As data rapidly increases in today’s information-based economy, storage demands are increasing right along with them. The cost of hardware alone makes it too expensive to build out traditional storage infrastructure, making its rate of scale too slow to be an effective option. Being able to expand rapidly is a key element of any organization’s growth strategy. Enterprises today need flexible, scalable storage approaches if they hope to keep up with rising data demands.
Software-defined storage (SDS) offers the needed flexibility. In light of the varied storage and compute needs of organizations, two SDS options have arisen: hyperconverged and hyperscale. Each approach has its distinctive features and benefits, which are discussed below.
Hyperwhat? Defining Our Terms
First, it’s important to understand what came before hyperconverged and hyperscale approaches. Converged storage combines storage and computing hardware to increase delivery time and minimal the physical space required in virtualized and cloud-based environments. This was an improvement over the traditional storage approach, where storage and compute functions were housed in separate hardware. The goal was to improve data storage and retrieval and to speed the delivery of applications to and from clients.
Converged storage infrastructure uses a hardware-based approach comprised of discrete components, each of which can be used on its own for its original purpose in a “building block” model. Converged storage is not centrally managed and does not run on hypervisors; the storage is attached directly to the physical servers.
Hyperconverged storage infrastructure, on the other hand, is software-defined. All components are converged at the software level and cannot be separated out. This model is centrally managed and virtual machine-based. The storage controller and array are deployed on the same server, and compute and storage are scaled together. Each node has compute and storage capabilities. Data can be stored locally or on another server, depending on how often that data is needed.
In these ways, hyperconverged storage increases flexibility and agility – precisely what is needed in order to effectively and efficiently manage today’s data demands. It also promotes cost savings. Organizations are able to use commodity servers, since software-defined storage works by taking features typically found in hardware and moving them to the software layer. Organizations that need more 1:1 scaling would use the hyperconverged approach, and those that deploy VDI environments. The hyperconverged model is storage’s version of a Swiss Army knife; it is useful in many business scenarios. It is one building block that works exactly the same; it’s just a question of how many building blocks a data center needs.
So why, then, is there a need for hyperscale storage? It’s a new storage approach created to address differing storage needs. Hyperscale computing is a distributed computing environment in which the storage controller and array are separated. As its name implies, hyperscale is the ability of an architecture to scale quickly as greater demands are made on the system. This kind of scalability is required in order to build big data or cloud systems; it’s what Internet giants like Amazon and Google (News - Alert) use to meet their vast storage demands. However, software-defined storage now enables many enterprises to enjoy the benefits of hyperscale.

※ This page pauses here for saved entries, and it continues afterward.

Relaxed point defects in AgS (Pbca)

Each is one defect in a periodic cell, named by the atoms that it adds and removes. Nearby atoms may have rearranged, and its site needn't be the most stable one. Unless it was free, the lattice is the bulk crystal's, which may come from another functional.

Ag in place of one S atom (Ag33S31, charge -1), relaxed in r2SCAN+rVV10:
64
Lattice="11.36 0 0 5.68 -7.4695 -7.4442 5.68 7.4695 -7.4442" pbc="T T T"
S 17.685 0.428 -14.168
Ag 14.193 -0.844 -13.999
Ag 20.563 -0.991 -13.855
Ag 13.277 1.663 -12.96
Ag 11.806 -0.869 -12.213
Ag 17.362 -0.99 -12.084
Ag 19.563 2.676 -12.075
S 9.262 0.449 -11.829
S 15.075 0.437 -11.715
S 17.727 -4.215 -10.45
S 12.115 3.31 -10.484
S 12.038 -4.154 -10.423
S 13.673 -0.494 -10.425
S 19.287 -0.495 -10.448
S 17.775 3.39 -10.371
Ag 8.919 -2.713 -10.123
Ag 11.165 1.076 -10.117
Ag 8.813 4.799 -10.067
Ag 14.632 -2.693 -9.974
Ag 16.829 1.183 -10.012
Ag 8.207 -6.279 -8.554
Ag 17.549 -2.562 -8.544
Ag 8.225 1.044 -8.451
Ag 13.88 1.087 -8.478
Ag 11.679 4.821 -8.481
Ag 11.683 -2.699 -8.385
S 14.84 -4.265 -8.061
S 10.735 -0.437 -8.114
S 16.409 -0.434 -8.122
S 9.299 3.239 -8.081
S 14.861 3.276 -8.095
S 9.26 -4.125 -8.048
Ag 6.274 5.021 -8.039
Ag 5.916 -7.107 -7.22
S 13.535 -3.296 -6.687
S 7.904 -3.237 -6.68
S 12.063 0.429 -6.704
S 6.355 0.505 -6.733
S 8.036 4.148 -6.651
S 13.58 4.293 -6.734
Ag 5.441 -4.497 -6.531
Ag 8.867 -1.005 -6.367
Ag 14.513 -1.032 -6.44
Ag 5.344 2.736 -6.411
Ag 11.243 2.731 -6.425
Ag 11.102 -4.799 -6.284
Ag 5.884 -1.051 -4.804
Ag 11.586 -1.007 -4.667
Ag 13.924 2.75 -4.749
Ag 8.279 2.794 -4.555
S 3.508 0.494 -4.426
S 9.125 0.512 -4.389
S 10.733 4.178 -4.391
S 5.108 4.279 -4.395
S 5.001 -3.28 -4.336
S 10.706 -3.283 -4.327
S 7.676 -0.39 -3.142
S 13.557 -0.417 -3.037
Ag 8.682 -2.78 -2.878
Ag 5.395 1.033 -2.674
Ag 11.037 1.071 -2.532
S 10.235 -0.957 -1.319
Ag 8.213 0.923 -0.955
S 4.949 -0.448 -0.624

Ag in place of one S atom (Ag33S31, charge -3), relaxed in r2SCAN+rVV10:
64
Lattice="11.36 0 0 5.68 -7.4695 -7.4442 5.68 7.4695 -7.4442" pbc="T T T"
Ag 11.562 0.091 -14.572
S 17.717 0.403 -14.169
Ag 20.425 -1.01 -13.815
Ag 13.309 1.525 -13.038
Ag 19.629 2.656 -12.184
Ag 12.039 -1.022 -12.12
Ag 17.413 -0.914 -11.853
S 9.333 0.438 -11.84
S 15.043 0.737 -11.483
S 8.023 -0.557 -10.461
S 17.839 3.451 -10.489
S 12.122 -4.137 -10.434
S 12.08 3.299 -10.439
S 13.765 -0.455 -10.29
Ag 8.916 -2.865 -10.18
Ag 15.075 -2.695 -10.167
Ag 11.263 0.985 -10.175
S 17.973 -4.502 -10.057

One of these benefits is reduced total cost of ownership, since commodity servers are typically used and a data center can have millions of virtual servers without the added expense that this number of physical servers would require. Data center managers want to get rid of refrigerator-sized disk shelves that use NAS and SAN solutions, which are difficult to scale and very expensive. With hyper solutions, it is easy to start small and scale up as needed. Using standard servers in a hyper setup creates a flattened architecture. Less hardware needs to be bought, and it is less expensive. Hyperscale enables organizations to buy commodity hardware. Hyperconverged goes one step further by running both elements—compute and storage—in the same commodity hardware. It becomes a question of how many servers are necessary.
Hyperconverged or Hyperscale? Your Choice
Running a hyperconverged storage model is essentially having one box with everything in it; hyperscale has two sets of boxes, one set of storage boxes and one set of compute boxes. It just depends what the architect wants to do, according to the needs of the business. A software-defined storage solution would take over all the hardware and turn it into a type of appliance, or it could be run as a VM – which would make it a hyperconverged configuration.
Fortunately, this is not an either-or proposition. Data center architects can employ a combination of hyperconverged and hyperscale infrastructures to meet their needs. Because those needs will change, and the flexibility that software-defines storage enables will continue to help organizations effectively manage whatever lies on the horizon in terms of data requirements. And these hyper solutions will do so in a cost-effective way as well – icing on the storage cake.